Schadenfreudelicious! Baylor Prez canned Thursday

Via Inside Higher Ed, we learn this fine summer morning that Baylor President John Lilley, who merrily tried to fire so many junior faculty this year (and disproportionately women faculty, natch!), was himself $hitcanned yesterday.  It so rarely happens that we get to see an administrator so destructive of faculty hopes and dreams get his comeuppance–so let’s savor the moment.  (See these old posts on Baylor, for more background.)

IHE reports that “the regents had offered Lilley the opportunity to serve out his five-year contract as the board began a search for a new president. He rejected that offer.”  Well, good on all of them for not prolonging the misery.  But, check this out:  “Lilley, 69, said he was retired ‘as of this morning’ and returning to his home in Reno, Nev. Prior to coming to Baylor, Lilley had spent four years as president of the University of Nevada at Reno.”  Hmmm…remember all of those lawsuits by current and former staff and faculty at at UNR I told you about a few weeks ago?  Well, let’s hope he stays good and retired as of now. 

Time’s up, cowboy.  You fell off the bull.  No points for you.  (But welcome new readers from Inside Higher Ed!)

0 thoughts on “Schadenfreudelicious! Baylor Prez canned Thursday

  1. Do you want the job at Baylor, GayProf?

    I think it mostly has to do with fundraising and bitch-slapping the faculty.

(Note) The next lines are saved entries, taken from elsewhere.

Simulation summary

## RuBrF3 [Cmmm]
r²SCAN+rVV10 results
size of the Br NMR quadrupolar coupling CQ: 284 MHz
highest NQR transition frequency for Br: 145 MHz

## SrMgPd [P4/nmm]
DFT (r2SCAN) results
size of the Mg NMR quadrupolar coupling CQ: 0.953 MHz
highest NQR transition frequency for Mg: 0.286 MHz
main component Vzz of the EFG tensor at Pd: -3.37 ×10²¹ V/m²
electric field gradient asymmetry η at the palladium nucleus: 0.00
size of the Pd NMR quadrupolar coupling CQ: 53.8 MHz
highest NQR transition frequency for Pd: 16.1 MHz

## Cu2Ni3Ti2 [C2/m, no. 12]
DFT (r2SCAN) results
size of the Cu NMR quadrupolar coupling CQ: 6.21 MHz
highest NQR transition frequency for Cu: 3.37 MHz

## SrCaAg2 [Pmma]
DFT (r2SCAN) results
size of the Ca NMR quadrupolar coupling CQ: 0.758 MHz
highest NQR transition frequency for Ca: 0.157 MHz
First-principles data

Mg2CdPAs [P3m1], Cu substituting for Cd, 1 in 6
functional: PET-MAD-S 1.6 (machine-learned potential)
energy of substitution: 0.34 eV

Pb3ZrTi2O9 [P4mm], point defect N_O (site 6 of 6), 1 in 18
functional: r²SCAN
energy of substitution: 5.17 eV

In3Ga2As2Sb3 [Cm], point defect Si_As (next to 3 Ga and 1 In), 1 in 6
functional: PBEsol
energy of substitution: 0.90 eV

Heusler VMn2Al [Fm-3m], point defect Zn_Al, 1 in 8
functional: PBEsol
remark: doubtful
energy of substitution: 1.17 eV

stishovite (silica) [P42/mnm], point defect F_O, 1 in 16
functional: PBE+D3(BJ)
remark: doubtful: it includes the strain energy of another functional's geometry
energy of substitution: 4.47 eV

GaAl2P2As [P3m1], Hg substituting for Al (next to 3 As and 1 P), 1 in 8
functional: SevenNet-l3i5 (machine-learned potential)
energy of substitution: 1.82 eV

HfZrSi2O8 [I-4], point defect Ga_Si (site 1 of 2), 1 in 4
functional: PBE
energy of substitution: 4.61 eV

In2Ga2SSe3 [P3m1], point defect Cd_Ga (site 2 of 2), 1 in 8
functional: PBE+D3
remark: doubtful: it includes the strain energy of another functional's geometry
energy of substitution: 0.70 eV

palladium monosilicide (PdSi) [P213], point defect Sn_Si, 1 in 16
functional: r²SCAN
energy of substitution: 0.24 eV

PdNiGeSi [P21], point defect Cu_Ni, 1 in 8
functional: r2SCAN+rVV10
remark: doubtful: it includes the strain energy of another functional's geometry
energy of substitution: 0.97 eV

SnGeSiN4 [Pm], Ga substituting for Sn (site 1 of 2), 1 in 4
functional: PBE
energy of substitution: -0.55 eV

NbMoSe3Te [P3m1], point defect Fe_Nb, 1 in 4
functional: PBEsol
remark: doubtful: it includes the strain energy of another functional's geometry
energy of substitution: 1.28 eV

Th2N2BrCl [P21/m], point defect S_Br, 1 in 4
functional: r²SCAN
energy of substitution: 2.13 eV

SnReS3Se [P3m1], point defect Ta_Sn, 1 in 4
functional: PBE+D3(BJ)
energy of substitution: -2.31 eV

Pt4S2Se3Te3 [P3m1], point defect P_Te (site 2 of 3), 1 in 9
functional: PBE+D3(BJ)
energy of substitution: -0.17 eV

rutile titanium dioxide [P42/mnm], point defect In_Ti, under +1.2% of biaxial strain in the (001) plane, 1 in 8
functional: PET-OMAD-S+D3(BJ) (machine-learned potential)
energy of substitution: 6.21 eV

Ti2VPt [Fm-3m], point defect Zn_Pt, 1 in 8
functional: PET-OMat-S (machine-learned potential)
energy of substitution: 1.98 eV

CSi9 [I-4m2], point defect P_Si (site 1 of 5), 1 in 45
functional: PET-OMAD-S (machine-learned potential)
energy of substitution: 0.06 eV

Al2InGaP3As [Cm], Mg substituting for Al (next to 2 As and 2 P), 1 in 12
functional: SevenNet-0 (machine-learned potential)
energy of substitution: 0.57 eV

V2AlC MAX phase [P63/mmc], Si substituting for Al, 1 in 8
functional: PBEsol
energy of substitution: -0.25 eV

BiSbSeTe2 [Cm], point defect Br_Te (site 1 of 4), 1 in 12
functional: PBE+D3(BJ)
energy of substitution: -0.26 eV

K3BiO3 [P213], point defect Cd_Bi, 1 in 4
functional: PBEsol
energy of substitution: 3.10 eV

In3GaTeSe3 [P3m1], point defect Si_Ga, 1 in 4
functional: PBEsol+D3
remark: doubtful: it includes the strain energy of another functional's geometry
energy of substitution: 1.39 eV

SnSi5C6 [P3m1], point defect P_C (site 1 of 6), 1 in 18
functional: PET-MAD-S 1.6 (machine-learned potential)
energy of substitution: 0.68 eV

First-principles data

* MgAl2O4 spinel (Fd-3m), on the r2SCAN structure: DD-r2SCANH computed least direct gap 9.30 eV
* NaCl-type BaS: optB86b-vdW computed least direct gap 2.25 eV; vs experiment: smallest direct gap = 3.94 eV (NaCl structure, 2 K, at X)
* In4(P2S6)3 (P21/c, #14): HSEsol computed least direct gap 2.61 eV
* RuIn3 (P42/mnm, #136), using the r²SCAN-relaxed structure: G0W0@r2SCAN computed least direct gap 0.90 eV
* chalcopyrite LiInTe2: DFT (r2SCAN) computed least direct gap 1.91 eV; vs experiment: band gap = 1.46 eV (chalcopyrite)
* SbF3 (Ama2): PBE0 computed least direct gap 6.94 eV
* LiBaF3 (Pm-3m, #221): HSE06+D3 computed least direct gap 8.80 eV; vs experiment: band gap = 9.8 eV
* senarmontite (Sb2O3): rVV10 computed least direct gap 3.08 eV; vs experiment: Sb2O3 (Pccn): band gap = 3.32 eV (powder, UV-Vis diffuse reflectance)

While Lilley excelled at the latter, I heard he was pretty bad at the former (angering the alumni by making pointless changes, etc.) Lilley’s mistake was in trying to fire people AFTER their departments had recommended them for tenure and promotion. That way, he made not just enemies of the people he tried to fire, but enemies of whole departments who resented that their procedures and judgment were being peed on from above.

    Way to go, John. Don’t let the door hit ya where the good Lord split ya.

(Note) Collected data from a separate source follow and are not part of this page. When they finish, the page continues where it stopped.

- amorphous Ga-Zn oxide (Ga:Zn = 1:2), O atom (bonded to 1 Ga and 2 Zn; 3.07 Å from the defect) at interstitial H (charge +1; as a hydroxyl; nearest metals Ga at 2.4 Å, Zn at 2.5 Å, Zn at 2.6 Å, Ga at 2.8 Å and Zn at 3.1 Å): r2SCAN meta-GGA (remark: such values missed their lab check; a learned potential made the glass) oxygen-17 quadrupolar coupling C_Q 5.03 MHz, electric field gradient asymmetry parameter 0.18
- gas-phase dissociation YCl3(OMe2) → YCl2(OMe2) + Cl: ωB97M-V//ωB97X-D3(BJ) (remark: not checked against measurements) ΔE_diss(0 K) 5.69 eV
- bare RuAl(110), C atom (bonded to 2 H and 2 C) of intact adsorbed CpH, coverage 1.00 per nm²: r2SCAN ΔSCF on r2SCAN+rVV10 geometries (remark: its lab check passed, but had no case like this) binding energy Eb of the carbon 1s level with respect to the Fermi energy after calibration to one experimental line 284.36 eV
- the gas-phase reaction GaFCl2 → GaCl2 + F: ωB97M-V//PBE0-D3(BJ) (remark: not checked against measurements) BDE at 298 K 500.8 kJ mol⁻¹, reaction Gibbs free energy at 298 K and 1 bar 460 kJ mol⁻¹, reaction Gibbs free energy at 500 K and 1 bar 432 kJ mol⁻¹, reaction Gibbs free energy at 700 K and 1 bar 404 kJ mol⁻¹
- gas-phase reaction SiF(CH3)3 → SiF(CH3)2 + CH3: a collision-limit estimate on CCSD(T)//PBE0-D3(BJ) with Lindemann falloff (remark: not checked against measurements) log10 of the upper-bound first-order rate constant (s⁻¹) at 300 °C under 100 Pa of N₂ -17.1
- Si(100)-(2×1), with one H on each dimer atom, etch step (*Si)2SiF2 + H2O2(g) → (*Si)SiF2(OH) + *Si(OH) (H2O2 breaking the Si-Si back bond; once the site has reacted with 1 HF), 1.18 nm² cell: r2SCAN+rVV10 ZPE correction to the reaction energy (separated reactants → product) 0.08 eV
- GaAs, Gd incorporated on the Ga sublattice, neutral point defects, number density 1·10²⁰ cm⁻³: r2SCAN + T-matrix and Boltzmann transport (remark: this method missed its lab check) lattice thermal conductivity at room temperature with a boundary scattering length of 20 nm 5.35 W/mK, lattice thermal conductivity at room temperature with a boundary scattering length of 100 nm 9.59 W/mK, lattice thermal conductivity at room temperature with a boundary scattering length of 1000 nm 14.2 W/mK
- a shorted capacitor of tetragonal (P4mm) BaTiO3 (001) between RuO2-ended SrRuO3(001) electrodes, 17 cation planes thick, ending in BaO, cubic perovskite SrRuO3 strained to fit the film, abrupt single-domain model, with Sr in place of all the outermost cations at its top interface, polarized toward the top interface, planes counted from the interface that the polarization points away from: r2SCAN+rVV10 (remark: not checked against measurements) out-of-plane polar shift between the cation and anion sublattices at cation layer 7 0.07 Å, out-of-plane polar shift between the cation and anion sublattices at cation layer 8 0.09 Å, out-of-plane polar shift between the cation and anion sublattices at cation layer 9 0.07 Å, out-of-plane polar shift between the cation and anion sublattices at cation layer 10 0.09 Å, out-of-plane polar shift between the cation and anion sublattices at cation layer 11 0.07 Å, out-of-plane polar shift between the cation and anion sublattices at cation layer 12 0.09 Å
- aqueous [GaCl4]⁻, tetrahedral, singlet: ωB97M-V/SMD//B3LYP-D4 with no outer waters IAO partial charge of Ga 0.76 e, IAO atomic charge averaged over the Cl ligands -0.44 e
- bare monoclinic HfO2(001), etch step HBr(g) → Br (on 2 Hf) + H (on 1 O) (HBr splitting its H-Br bond, starting over Hf and O), 1.06 nm² cell: RPBE//r2SCAN+rVV10 (remark: not checked against measurements; other bonds change too; the surface is metastable, as it has a lower form) relative energy of the most energetically favourable product found for the same dissociation (separated reactants taken as zero, bonding possibly unlike that in the equation) -2.01 eV
- Mo (110), bare, reaction aniline → C6H6N* + H* (by C-H scission), cell footprint 1.12 nm², gas pressure set to 10 Pa: transition-state theory on optB88-vdW//r2SCAN+rVV10 (remark: r2SCAN+rVV10 missed its lab check on sticking probabilities; with estimated vibrations) log10(k/s⁻¹) from the adsorbed state at 250 °C 6.0
- methylated amorphous SiO₂ with 2.8 × 10¹⁴ Si-CH₃/cm² and 1.4 × 10¹⁴ OH/cm² (SiOCH model), reaction C-H* + RuO4 → C-(RuO4·H)* at a full inhibitor layer of butyltrihydroxysilane (bound by Si(nBu)(OH)3 → SiC4H11O3* + H*; 2.8 per nm²), A = 1.45 nm² per cell: r2SCAN+rVV10 (remark: not checked against measurements; one patch of a glass that a learned potential made; the slab may have a lower form) adsorbed-product state energy with respect to the isolated reactants -0.85 eV
- cyclo[CH(O)CHCHCHCH]* + O* → cyclo[CCHCH(O)CHCH]* + OH* on Ir(211): harmonic transition-state theory on rev-vdW-DF2 (remark: this method missed its lab check on barriers; a much lower path may exist) log10 of the forward rate constant in s⁻¹ at 200 °C, per site at unit coverages -7.8, log10 of the forward rate constant in s⁻¹ at 300 °C, per site at unit coverages -4.2, log10 of the forward rate constant in s⁻¹ at 400 °C, per site at unit coverages -1.6, log10 of the reverse rate constant in s⁻¹ at 300 °C, per site at unit coverages 1.3
- gaseous AlH2(SiH3)⁻, doublet, anion of: dihydrido(silyl)aluminium: ωB97X-D3(BJ) Hirshfeld atomic charge of Al -0.13 e, Hirshfeld net atomic charge of each hydrogen atom bonded only to the central aluminum atom -0.23 e, Hirshfeld charge on SiH3 -0.40 e, unpaired spin population on aluminum from Hirshfeld analysis 0.78, Hirshfeld spin population ρ_spin of each single-atom H substituent on the central Al 0.04, silyl Hirshfeld spin population 0.15
- orthorhombic (Pca2_1) ZrO₂(001) ferroelectric capacitor with Mo(110) electrodes at zero bias, 4 cation planes thick, bcc Mo strained to fit the film, abrupt single-domain model, polarization counted from cubic fluorite, polarity named as it started, planes counted from the interface that the polarization points away from: r2SCAN+rVV10 (remark: not checked against measurements; the film didn't stay uniform, so its phase and any polarization are only the starting ones) mean Bader charge per cation in cation plane 1 2.44 e, mean Bader charge per cation in cation plane 2 2.68 e, mean Bader charge per cation in cation plane 3 2.67 e, mean Bader charge per cation in cation plane 4 2.29 e
- YAl₂ (Fd-3m): RPBE (remark: not checked against measurements) electron-phonon mass enhancement parameter λ 0.359, λtr 0.375, Allen-Dynes logarithmic average phonon frequency 21.1 meV
- regular Al-O bond near the interface of Al2O3 on Ge(001), 0.9 Å into the amorphous Al2O3 from interface 1, the upper (001) face of Ge against Al2O3, total charge 0, reaction: Al-O + H2 → Al-H + H-O: r2SCAN + transition-state theory with a kT/h prefactor (remark: one path at one site in one model; not checked against measurements) log10(kf/s⁻¹) with zero-point energy correction at 125 °C -16.8, log10(kf/s⁻¹) with zero-point energy correction at 400 °C -4.4
- gas-phase dissociative electron attachment e⁻ + Ta(NtBu)(NMe2)2 → Ta(NMe2)2 + NtBu⁻: B2GP-PLYP-D3(BJ)//ωB97X-D3(BJ) (remark: not checked against measurements) thermodynamic threshold (T = 0 K) 5.92 eV
- Cl substituting for Si at the coincidence interface of tetragonal MoSi2(110) with Ti(0001), area per solute 0.71 nm², surface cell ratio 4:9, relative rotation 0.1°, residual Ti strain 2.8% / 2.5%: r2SCAN meta-GGA (remark: this method missed its lab check; an idealized interface, with no sites tried inside the Ti; a lower structure may exist; a lower, rearranged form isn't counted; the conductor would break within itself first) effect of solute on work of separation, per solute atom, Rice-Wang (positive = cohesion-enhancing, negative = embrittling), Ti-side fracture surface carrying the solute -4.29 eV, change in work of separation per unit area (solute on the Ti fracture surface) -0.97 J/m²
- Os (P6₃/mmc), freestanding [2-1-10]-oriented nanowire, 1.23 nm in diameter,, periodic cell containing 23 atoms: r2SCAN meta-GGA (remark: this method missed its lab check on elements' work functions; magnetic here, unlike the bulk, perhaps spuriously) WF 5.06 eV
- TaN (P-6m2), WC-type structure, under a constant hydrostatic pressure of 8 GPa, in tension along [2-1-10], other stresses relaxed, stress and strain counted from the hydrostatic state: r2SCAN meta-GGA volume change at 1% tensile strain 0.6 %, volume change at 2.5% tensile strain 1.4 %, volume change at 5% tensile strain 2.9 %, volume change at 7.5% tensile strain 4.3 %, volume change at 10% tensile strain 5.7 %, volume change at 12.5% tensile strain 7.1 %
- gas-phase reaction Ru(C6H6)(tmm) → Ru(tmm) + C6H6, tmm: trimethylenemethane: a collision-limit estimate on ωB97M-V//PBE0-D3(BJ) with Lindemann falloff (remark: not checked against measurements; unsure, as CCSD(T) disagrees) log10 of the upper-bound first-order rate constant (s⁻¹) at 300 °C under 100 Pa of N₂ -6.5
- NbCl₂ on Si-terminated NbSi₂(10-12): optB88-vdW//rev-vdW-DF2 (remark: the same calculation in rev-vdW-DF2 missed its lab check; the surface itself rearranges) E_f [reference phases: Nb(s), HCl(g), H₂(g)] -3.33 eV
- zinc blende GaN with As on 8.33% of the anion sites, Ga₄₈N₄₄As₄ supercell, zero stress: DFT-LDA (remark: not checked against measurements) energy relative to the wurtzite phase 6.2 meV per formula unit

  2. I don’t think he was a great, even a good president, but I believe that infighting amongst the ID crazies for control of Baylor as a Baptist mission has a lot to do with it, too.

    I’m pretty sure that if they hire someone to match with their new vision of Baylor’s mission, we won’t see much friendliness to junior faculty who aren’t toeing the line.


  3. Check out the comments now at IHE–some insiders (well, anonymous people claiming to be insiders) are backing up the impression from the news reports that he rode roughshod over shared governance, university procedures, and anyone or anything that got in his way.

    Janice, I hadn’t heard that there were problems with Darwinists versus ID people–yikes. But, that’s an issue for only a few departments, not a university-wide issue, right?


  4. Ditto to Ortho’s point. It was a very stressful article to read, in ways that I couldn’t entirely identify or pin down, not being a blogger, only a consumer. Would probably be worth an entire post of its own to sort out.